Integrating with Slurm

Overview

Integration with HPC workload managers like Slurm can be achieved through a scheduler prolog/epilog configuration. Each HPC job will be represented in DPS as a resource group. The prolog handles creation of the resource group with the corresponding DPS policies such as power level and WPPS. The epilogue handles the deletion of the resource group and restoring any default policies. If DPS detects insufficient power to start the job at the requested settings it may make adjustments or return a failure.

Example Slurm Integration

You can use the PrologSlurmctld and EpilogSlurmctld parameters in the slurm.conf file.

With this configuration a job will be re-queued if the DPS prolog fails (returns a non-zero exit code).
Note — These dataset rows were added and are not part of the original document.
Simulation summary

formula  space group  system  measured  method  remark  result
ZrSeS  No. 164  temperature: 300  -  Boltzmann equation in r²SCAN+rVV10  -  direction-averaged lattice contribution to the thermal conductivity at 300 K from Boltzmann transport theory at the r2SCAN level 8.98 W m⁻¹ K⁻¹; lowest directional κL at 300 K (r2SCAN, phonon BTE) 1.53 W m⁻¹ K⁻¹; ratio of the largest to the smallest principal lattice thermal conductivity at 300 K in r2SCAN with van der Waals interactions 8.3; mean phonon Γ/ω (r2SCAN+vdW, 300 K) 3.1 %; ratio of coherence conductivity κc to total lattice thermal conductivity κL at 300 K (BTE with the r2SCAN functional) 1.27 %
Zn2InSbO6  R3  -  -  r²SCAN  -  ρ 6.79 g cm⁻³; E_hull (compound itself excluded from the hull) 13 meV/atom; cohesive energy 4.17 eV/atom
ZrWMo  Imma  (211) surface  -  r²SCAN  -  work function 3.9 eV
Sr2GeO4 (strontium orthogermanate)  No. 139  -  -  r²SCAN  -  total magnetic moment per atom 0.0 μ_B/atom
Ca2V2O7 (calcium pyrovanadate)  No. 2  -  -  r²SCAN, without spin-orbit coupling, over all directions  or more  electron effective mass 50.00 mₑ
Zr2Co2Pb(1 1 1) slab  No. 127  -  -  r²SCAN  -  γ_surf 1.7 J/m2
polar orthorhombic zirconia  -  -  ZrO2 (phase not stated): band gap 5.8 eV (gate oxide)  r²SCAN+rVV10  -  computed band-gap energy 4.4 eV
ReBe2  P63/mmc  -  -  r²SCAN, with independent particles  -  extinction coefficient κ of the film at a wavelength of 193 nm 1.98; 193 nm refractive index (RI) of the film 1.57; film thickness required to reach an optical density of 3 at 193 nm 55 nm
Ti2AsTe2  R-3m  -  -  derived from Eliashberg theory (on r²SCAN's linear response, with PBEsol's spin-orbit correction)  -  Bc(0 K) 0 mT
ScTi2Cu4  No. 139  -  -  r²SCAN  -  E_f -0.2 eV/atom
Nb2Ge  No. 140  spin-orbit: if heavy  -  r²SCAN  -  logarithmic average phonon frequency ω_log in r2SCAN, including any spin-orbit correction 16.5 meV; r2SCAN London penetration depth λL in the clean limit, including any SOC correction 78 nm; ξ0 (clean limit, r2SCAN + any SOC correction) 49 nm; spread of the SC gap Δ(k) over the FS (r2SCAN, incl. any SOC correction) 78 %; λ × mean-squared phonon energy from r2SCAN (SOC correction included, if any) 251 meV²
Hg4BeS5  No. 82  -  -  r²SCAN+rVV10  -  bulk modulus B0 68 GPa
BaSe3 (barium triselenide)  No. 113  -  band gap 1.6 eV (powder, optical absorption edge)  G₀W₀@r²SCAN  -  electron energy at the onset of rapid impact ionization from G0W0 6.01 eV; computed Eg (G0W0, as used in the ionization rates) 2.31 eV; G0W0 onset of fast hole-initiated impact ionisation 4.2 eV; G0W0 electron lifetime at 15 eV above the CBM 0.59 fs
wurtzite AlN  P63mc  -  -  G₀W₀@r²SCAN  -  computed Eg^dir (G0W0+SOC) 6.41 eV; lowest direct bandgap relative to the fundamental bandgap (one-shot GW with spin-orbit interaction) 0.00 eV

While there can be various reasons for this failure, in general DPS was unable to configure a corresponding resource group with the requested power settings and the job should not run.

#slurm.conf
PrologSlurmctld=/usr/share/dps/prolog.sh
EpilogSlurmctld=/usr/share/dps/epilog.sh

Example Prolog script

#!/bin/bash
# Create DPS resource group for power management
JOB_NAME=${SLURM_JOB_NAME}
JOB_ID=${SLURM_JOB_ID}
NODES=${SLURM_JOB_NODELIST}

# Create resource group
dpsctl resource-group create \
  --resource-group "${JOB_NAME}" \
  --external-id ${JOB_ID} \
  --policy "Node-High"

# Add allocated nodes
dpsctl resource-group add \
  --resource-group "${JOB_NAME}" \
  --entities "${NODES}"

# Activate power policies
dpsctl resource-group activate \
  --resource-group "${JOB_NAME}"

Example Epilog Script

#!/bin/bash
# SLURM Epilog - Clean up resource group

JOB_NAME=${SLURM_JOB_NAME}

# Delete resource group (automatically deactivates)
dpsctl resource-group delete \
  --resource-group "${JOB_NAME}"

Troubleshooting

See the Slurm documentation for information on Prolog and Epilog.

The DPS prolog/epilog scripts log to STDOUT by default.

Ensure that dpsctl has been properly configured for authentication and authorization.